The need for cyber resilience programme
To better manage risk, cyber resilience programmes need to be implemented. The year ahead will see the closure of a series of major enforcement actions such as the case against Westpac manipulating bank bill swap rates on specific dates. Australia’s financial regulators – Australian Securities and Investments Commission (ASIC) and Australian Transaction Reports and Analysis Centre (AUSTRAC) – are enforcing cyber risk, counter-terrorism financing, technology and senior management accountability. Both regulators will be focusing on the risks associated with fintech and regtech innovation as well as the continued threat of cyber-attacks. Regulators will continue to raise awareness of technology risks and the need for cyber resilience programmes. To name a few, the Australian Securities Exchange (ASX) will be introducing the Distributed Ledger Technology (DLT) platform to power the next generation of its post-trade infrastructure. In a move to secure financial intelligence, AUSTRAC will also look to use encryption, DLT and other innovations for real-time information sharing between the public and private sectors.
Cyber security and technology risk
Regulators are concerned that a major cyber-attack could spiral out of control, undermining an organisation and destabilising the market. This in turn would damage investors’ trust and confidence in the financial system. A major cyber-attack involves systematic risks that causes much concern for regulators. To prepare against this, ASIC’s market integrity team will be focusing its compliance efforts on technology, cyber resilience and conduct risk this year. ASIC’s supervision teams will also be focusing their efforts on the technology and operational risks among the major licensees.
ASIC and AUSTRAC have both signalled an intention to further their active enforcement presence, together with strong political support. Awareness around technology risks and the subsequent need for cyber resilience programmes will also become more prominent. To ensure market intermediaries are aware of their obligations, regulators will need to send them self-assessment questionnaires. Compliance reviews into technology-dependent licensees will also be conducted.
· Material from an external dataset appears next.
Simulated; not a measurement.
{"formula": "CaCu2S2", "space_group": "I4_1/amd", "property": "band gap under pressure", "method": {"name": "r²SCAN, from cells of slightly less and more volume with the shape and atoms relaxed, at 0 K", "program": "dft", "known_error": "In our tests of r²SCAN on nine mostly stiff crystals without moments, the gap's dE/d ln V was on average 1.0 eV from the measured one and its dE/dP 7 meV per GPa, though a soft crystal's error per GPa can be many times that."}, "notes": ["The remaining notes are on the crystal's structure and ground state.", "r²SCAN puts Cu's and Ag's filled d levels too high, so such a compound's gap is typically 0.6 to 1.1 eV too narrow, and can close."], "caution": "The crystal's structure or ground state is in some doubt; see the notes after the results.", "structure": {"origin_choice": 2, "cell": {"a": 5.788, "c": 11.76}, "sites": [["Ca", "4a", 0, 0.75, 0.125], ["Cu", "8d", 0, 0, 0.5], ["S", "8e", 0, 0.25, 0.1151]], "relaxed_in": "r²SCAN", "starting_structure": "a calculated one from the Alexandria database"}, "values": {"gap_slope_with_pressure_meV_per_GPa": -58.5, "gap_slope_with_log_volume_eV": 2.76, "least_direct_gap_slope_with_log_volume_eV": 2.76, "hydrostatic_bulk_modulus_GPa": 47.3}, "ground_state": {"method": "r²SCAN", "program": "dft", "energy_above_hull_meV_per_atom": 69, "band_gap_eV": 1.84, "magnetic_order": "none"}, "notes_on_the_results": {"notes": ["With 2% less and more volume (steps of 0.02 in ln V), and the shape and atoms relaxed, the pressure changes by +0.99 and −0.90 GPa, which is a bulk modulus of 47.3 GPa. Each 1% of volume changes a by 0.46% and c by 0.08%.", "The r²SCAN gap changes by −55 meV when squeezed and by +55 meV when stretched, so dE/d ln V is 2.76 eV and dE/dP is −58.5 meV per GPa.", "The gap stays direct, so the least direct gap has nearly the same slope.", "The remaining notes are on the crystal's structure and ground state.", "Another structure of this formula, a measured one (COD 4001658) in space group P-3m1, lies 52 meV per atom below the crystal."]}, "run_times": {"this_property": ["r²SCAN relaxation in a fixed cell, 4 runs (10 atoms, 200 k-points): from 5 s to 11 s (both of those: 3 steps) on 16 vCPUs, summing to 27 s.", "r²SCAN relaxation in a fixed cell (10 atoms, 200 k-points, 1 step): 16 s on 4 vCPUs (AMD EPYC).", "r²SCAN single point with band energies, 3 runs (10 atoms, 75 k-points, bands at 37 k-points): 17 s each on 4 vCPUs (Intel Xeon), summing to 51 s.", "Together these used 12 vCPU-minutes."]}}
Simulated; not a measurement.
{"formula": "GaAl3", "space_group": "Pmmm", "property": "Bader charges", "method": {"name": "r²SCAN, with Bader's analysis of the density", "program": "our DFT code", "known_error": "In our tests on over 100 crystals, our DFT code's and VASP's mean charges of an element differed by 0.01 e in the median, and by about 0.3 e at most, in perchlorates, where our DFT code's match a calculation with all the electrons."}, "notes": ["Sites are numbered by element in the order of the structure's list, and are given only where an element's atoms differ by 0.05 e or more.", "A Bader charge is not an oxidation state: in a salt it's usually smaller, and in an alloy it also counts how the atoms share the space.", "Our own script averages the atoms' charges, and gives any maximum of the density on a bond between two like atoms of a non-metal or metalloid to those atoms.", "Electrons between the atoms, as in an electride, count as an atom's unless the density has a maximum there."], "values": {"mean_charges_e": {"Ga": -0.7, "Al": 0.23}, "charges_of_unlike_sites_e": {"Al1": 0.16, "Al2": 0.27}, "mean_basin_volumes_Å3": {"Ga": 19.3, "Al": 15.1}}, "structure": {"cell": {"a": 2.853, "b": 4.014, "c": 5.648}, "sites": [["Ga", "1a", 0, 0, 0], ["Al", "1c", 0, 0, 0.5], ["Al", "2t", 0.5, 0.5, 0.2524]], "relaxed_in": "r²SCAN", "starting_structure": "a calculated one from the Alexandria database"}, "ground_state": {"method": "r²SCAN", "program": "our DFT code", "energy_above_hull_meV_per_atom": 53, "magnetic_order": "none"}, "run_times": {"this_property": ["Our DFT code, r²SCAN single point with Bader charges (4 atoms, 3,240 k-points): 14 s on 4 vCPUs (AMD EPYC)."]}}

On the technology front, ASIC will continue to explore the impact of DLT or blockchain in the market whilst the ASX and the Sydney Stock Exchange quantify the potential in this area. The ASX has opened a consultation on its plans for a new post-trade platform based on DLT technology to replace its ageing SMARTS infrastructure.
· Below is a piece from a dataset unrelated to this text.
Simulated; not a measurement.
{"formula": "Sc2NiPtGa4", "space_group": "Amm2", "property": "electric field gradients and quadrupole couplings", "method": {"name": "r²SCAN", "program": "our DFT code", "known_error": "In our tests on 74 crystals, 83 quadrupole couplings of various elements lay typically 10% from the measured ones, and within 25% four times in five, though small ones can be far off."}, "notes": ["The gradients are for atoms at rest. Vzz is the tensor's principal value of largest size. A coupling is the size of eQVzz/h, for the isotope's tabulated quadrupole moment Q (Stone, IAEA, INDC(NDS)-0833, 2021). A site's number counts its element's sites in the structure's order. The gradients are calculated with harder PAW data than usual, which can change the gradients at elements other than Pt by about a tenth.", "Spin–orbit coupling is left out, which can move the gradients at and beside Pt. In our tests it moved some heavy elements' by next to nothing, and Bi's in Bi₂Se₃ by over half.", "The gradient at Pt is what is left of large parts that cancel. In our repeats of gradients over 0.3 × 10²¹ V/m² that passed our other checks, our DFT code's and VASP's sizes differed by over a quarter at 3 of 36 sites of Pd and 12 of 55 of Pt.", "The gradient at Ni is less sure than the known error says. In our repeats of gradients over 0.3 × 10²¹ V/m² that passed our other checks, our DFT code's and VASP's sizes differed by over a quarter at 17 of 48 sites of Ni and 12 of 44 of Ir, against 4% of all others."], "caution": "Some of these results are doubtful; see the notes after them.", "structure": {"cell": {"a": 6.49, "b": 4.125, "c": 9.645}, "sites": [["Sc", "2a", 0, 0, 0], ["Sc", "2b", 0.5, 0, 0.1591], ["Ni", "2a", 0, 0, 0.2813], ["Pt", "2b", 0.5, 0, 0.8728], ["Ga", "4c", 0.1919, 0, 0.7094], ["Ga", "4c", 0.2887, 0, 0.4432]], "relaxed_in": "r²SCAN", "starting_structure": "a calculated one from the Open Quantum Materials Database"}, "values": {"sites": {"Sc1": {"Vzz_1e21_V_per_m2": 2.14, "asymmetry": 0.89, "isotope": "45Sc", "quadrupole_coupling_size_MHz": 11.4, "highest_NQR_line_MHz": 2.23}, "Sc2": {"Vzz_1e21_V_per_m2": -3.17, "asymmetry": 0.7, "isotope": "45Sc", "quadrupole_coupling_size_MHz": 16.8, "highest_NQR_line_MHz": 3.42}, "Ni": {"Vzz_1e21_V_per_m2": 2.59, "asymmetry": 0.42, "isotope": "61Ni", "quadrupole_coupling_size_MHz": 10.1, "highest_NQR_line_MHz": 5.21}, "Ga1": {"Vzz_1e21_V_per_m2": 4.51, "asymmetry": 0.09, "isotope": "69Ga", "quadrupole_coupling_size_MHz": 18.7, "highest_NQR_line_MHz": 9.34}, "Ga2": {"Vzz_1e21_V_per_m2": 4.17, "asymmetry": 0.08, "isotope": "69Ga", "quadrupole_coupling_size_MHz": 17.2, "highest_NQR_line_MHz": 8.63}}}, "ground_state": {"method": "r²SCAN", "program": "our DFT code", "energy_above_hull_meV_per_atom": 11, "magnetic_order": "none"}, "notes_on_the_results": {"notes": ["By Löwdin's projections, Pt's d orbitals hold 8.94 electrons, and dxy + dx²−y² − (dxz + dyz)/2 − dz² is +0.04, with z along the axis of Vzz. These counts move charge from anions to cations, so they compare only between sites with like neighbours, and to about 0.03 electron. A positive imbalance makes Vzz more positive, but uneven p orbitals, which aren't counted, often outweigh it.", "At Sc1, Sc2, Ni, Ga1 and Ga2, a coarser mesh of k-points may change the gradient by up to a quarter, or by 0.04 × 10²¹ V/m² where it is small.", "Where the asymmetry is near 1, Vzz's sign and axis say little."]}, "run_times": {"this_property": ["Our DFT code, r²SCAN single point with electric field gradients, 2 runs (8 atoms, 800 eV cutoff): 73 s (1,536 k-points) and 2.0 min (3,240 k-points) on 16 vCPUs (AMD EPYC).", "Our DFT code, r²SCAN single point (8 atoms, 750 k-points): 48 s on 4 vCPUs (AMD EPYC).", "Together these used 54 vCPU-minutes."]}}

Going forward, ASIC is looking to increase interest within blockchain technology amongst operators of financial market infrastructure, financial institutions, financial services providers and fintech players. Blockchain technology is likely to be used to facilitate foreign exchange remittance payments, securities settlement systems, debt issuance programmes and digital identity platforms. ASIC said it is expected the “range of potential applications” of blockchain will continue to expand.